Canonical attributes (properties on each feature)¶
- unit_id: canonical identifier as a string (stable across releases when possible).
- unit_name: display name.
- unit_type: enum describing feature class (e.g., "precinct", "ward", "school_district").
- state_code: 2-letter USPS (e.g., "MN").
- state_fips: 2-digit string (e.g., "27").
- unit_parent_id (optional): stable parent id (e.g., county FIPS or name).
- source_* (optional): original authority fields retained for traceability.
Rules:
- IDs are strings; trim whitespace; lowercase column names; preserve UTF-8 in values.
- Null policy: use explicit null (not empty strings) where data is missing.
Geometry and spatial rules¶
- CRS: EPSG:4326 only.
- Validity: repair invalid geometries (make_valid then buffer(0)). Drop empties.
- Types: Polygon or MultiPolygon only.
- Precision: coordinates rounded to 6–7 decimals.

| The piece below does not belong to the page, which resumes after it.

Learned estimates of DFT results for known or invented materials.

We ran ML-r2SCAN on barium in ruthenium at 800 K and found that its free energy of grain boundary segregation is -1.89 eV. When B6H10CuSb2O6Se (P-1) is calculated with ML-r2SCAN+rVV10, the effective mass of electrons is 2.04 mₑ. When Pa6ZnS16 (P-1) is calculated with ML-r2SCAN, the effective mass of electrons is 11.5 mₑ. We ran ML-HSE06 on SrTb₂CoO₅ (Immm) (remark: 4f levels left out) and found that its estimated VBM–CBM gap is 3.13 eV. When Si–Ca–Zr–B–O–N glass (21 at.% Si, 7.8 at.% Ca, 6.2 at.% Zr, 3.9 at.% B, 47 at.% O and 14 at.% N) is calculated with ML-r2SCAN with HSE06's shift (remark: a learned potential made the glass; this method failed a lab check), the estimated Tauc gap energy E_T is 4.45 eV. We ran ML-HSE06 with spin–orbit coupling on the interface of In₀.₁₂₅Al₀.₀₆₂₅Ga₀.₈₁₂₅As with Hg₀.₀₆₂₅Cd₀.₈₁₂₅Mg₀.₁₂₅S₀.₈₁₂₅Se₀.₁₈₇₅ on a (001) GaAs substrate (remark: this method failed a lab check) and found that its electron barrier from In₀.₁₂₅Al₀.₀₆₂₅Ga₀.₈₁₂₅As into Hg₀.₀₆₂₅Cd₀.₈₁₂₅Mg₀.₁₂₅S₀.₈₁₂₅Se₀.₁₈₇₅ is -0.48 eV. We ran ML-r2SCAN+rVV10 on Pb–Ti–Nb–O glass (28.9 at.% Pb, 10.6 at.% Ti, 3 at.% Nb and 57.5 at.% O) (remark: a learned potential made the glass) and found that its E-modulus is 38.8 GPa. We ran ML-HSE06 on Co₂S₂O₇ (P2₁/c) and found that its electronic dielectric constant is 3.10. When a NiRh₂Se₂(100) slab (Ibam) is calculated with ML-RPBE, the CH₃ adsorption energy (RPBE) is 1.04 eV. When Sr₁₆Ga₂₀Si₂₁Sb₃ (P-6m2) is calculated with ML-r2SCAN, the estimated VBM–CBM gap is 0.00 eV. When MnCrF₄ (P2₁/c) (at T = 300 K) is calculated with ML-r2SCAN+U, the lattice thermal conductivity without isotope scattering is 3.9 W/mK. We ran ML-r2SCAN with HSE06 band edges on the Ge(110)–NbZn₃ interface (remark: this method failed a lab check) and found that its Schottky barrier height for electrons is 0.51 eV. We ran ML-r2SCAN+rVV10 on Tl₃USn₂S₆ (C2/m) and found that its m_h* is 0.89 mₑ. We ran ML-HSE06 with spin–orbit coupling on the interface of Ge with AlSb₀.₁₈₇₅As₀.₈₁₂₅ on a (001) GaAs₀.₈₁₂₅P₀.₁₈₇₅ substrate (remark: this method failed a lab check) and found that its hole barrier from Ge into AlAs₀.₈₁₂₅Sb₀.₁₈₇₅ is 0.85 eV. We ran ML-r2SCAN on TbIn₃S₆ (P2₁/m) and found that its effective mass of electrons is 0.32 mₑ. We ran ML-r2SCAN on a Mo₁₁Al₄(10-1) slab (P2/m) and found that its surface energy is 2.75 J m⁻². When Ni₄Sn₃Sb₉ (Cm) is calculated with ML-r2SCAN, the estimated VBM–CBM gap is 0.00 eV. We ran ML-r2SCAN on Lu₄Zr₈Nb₃C₁₅ (C2) and found that its bulk modulus B_0 is 214 GPa. When BaAgPtS₂ (Pnma) is calculated with ML-r2SCAN, the estimated VBM–CBM gap is 0.00 eV. We ran ML-r2SCAN+rVV10 on C₇H₁₄CdN₂O₁₁P₂ (P-1) and found that its shear modulus of elasticity is 12.0 GPa. When RbKW₂O₆ (Fm-3m) is calculated with ML-HSE06, the estimated VBM–CBM gap is 0.00 eV. We ran ML-r2SCAN+rVV10 on P-31m PbSb2O6(10-12) on P31c Ge3N4(10-10), fit 2 (remark: this method failed a lab check) and found that its work of separation per unit area is 1.90 J m⁻². When a film of Cmcm ZrSi₂(001) on F-43m GaAs(100) is calculated with ML-r2SCAN+rVV10 with HSE06 band edges (remark: this method failed a lab check), the Schottky barrier height for electrons is 0.96 eV. When a TlMgVO₄(010) slab (Cmcm) is calculated with an ML model of the study of adsorption in HSE06+D4 (starting from r2SCAN's structures), the H₂O adsorption energy (HSE06+D4) is -0.73 eV. We ran ML-r2SCAN on Ca₆CuSb₂ (P-62m) and found that its free-carrier plasma frequency is 1.56 eV. We ran ML-r2SCAN+rVV10 on NaSbSe₂ (R-3m) and found that its ε_s is 99. We ran ML-r2SCAN+rVV10 on P6₃/mmc Li₃P(10-10) deposited on P6₃/mmc WSe₂(0001) (remark: this method failed a lab check) and found that its work of separation per unit area is 0.33 J m⁻². When the interface of In₀.₃₁₂₅Ga₀.₆₈₇₅As₀.₂₅Sb₀.₇₅ with CdTe₀.₂₅S₀.₇₅ on a (001) InAs substrate is calculated with ML-HSE06 with spin–orbit coupling (remark: this method failed a lab check), the hole barrier from In₀.₃₁₂₅Ga₀.₆₈₇₅As₀.₂₅Sb₀.₇₅ into CdS₀.₇₅Te₀.₂₅ is 1.22 eV. We ran ML-r2SCAN+U+rVV10 on Mn₂PdO₆ (C2/m) and found that its ΔH_f is -1.33 eV/atom. When Al–Y–Ca–O glass (25.4 at.% Al, 11 at.% Y, 4.5 at.% Ca and 59.1 at.% O) is calculated with ML-r2SCAN+rVV10 (remark: a learned potential made the glass), the formation energy is -3.42 eV/atom. When Cs₃Ti₂ON₃ (Cm) is calculated with ML-r2SCAN, the bulk modulus B_0 is 44.7 GPa. When a-SiO₂ with a PbTa metal gate is calculated with ML-r2SCAN (remark: a learned potential made the glass; this method failed a lab check), the effective workfunction Φ_eff is 4.12 eV.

- Optional label_point: precomputed centroid for labeling (lon, lat).
File naming and tiers¶
Within: data-out/us/{state_slug}/{view}/{version}/
- full.geojson (canonical, unsimplified)
- web.geojson (same geometry as full or lightly simplified)
- web.topojson (simplified TopoJSON for web maps)
- metadata.json (dataset-level info and app contract)
Example (MN precincts, Apr 2025):
data-out/us/mn/precincts/2025-04/
full.geojson
web.geojson
web.topojson
metadata.json
Versioning¶
- Each build writes to a new
versionfolder (e.g., YYYY-MM). No overwrites. - “Latest” pointers live in a state index (see below).
Metadata contract (metadata.json)¶
Required fields (see schema for full details):
- id: stable dataset id, e.g., "us/mn/precincts".
- title: human-friendly title.
- unit_type: canonical enum (e.g., "precinct").
- id_field: name of the canonical id column (usually "unit_id").
- name_field: name of the canonical display column (usually "unit_name").
- snapshot_version: build version string (e.g., "2025-04").
- generated_at: ISO 8601 UTC timestamp.
- spatial: { crs: "EPSG:4326", geometry_type: "Polygon" | "MultiPolygon" }.
- stats: { features, bbox } where bbox is [minx, miny, maxx, maxy].
- paths: { full_geojson, web_geojson, web_topojson? }.
- source_name, source_url, license (and optional license_url).
- source_fields: mapping from canonical fields to an array of original source fields.
- web: { topojson_simplify_pct? }.
Optional:
- label_point_field: name of field containing [lon, lat].
- checksums: { filename: sha256 } map.
Indices¶
- Flat index:
data-out/index.json - Array of files with path (relative), bbox, features, version, state_code, view.
- State index:
data-out/us/{state_slug}/index.json - Pointers to the latest metadata per view, e.g.:
{ "layers": [ { "id": "us/mn/precincts", "latest": "precincts/2025-04/metadata.json" } ] }
Validation gates¶
- Files exist per tier.
- GeoJSON readable; not empty; geometries valid; CRS is EPSG:4326.
- Required columns present (
unit_id,unit_name,unit_type,state_code). - Uniqueness check on
unit_id(configurable). - BBox sanity (optional) versus state bounds.
Publishing (manually upload or push to civic-data-* GitHub repo)¶
- Build/validate/index locally first.
- Never delete history; new versions are additive.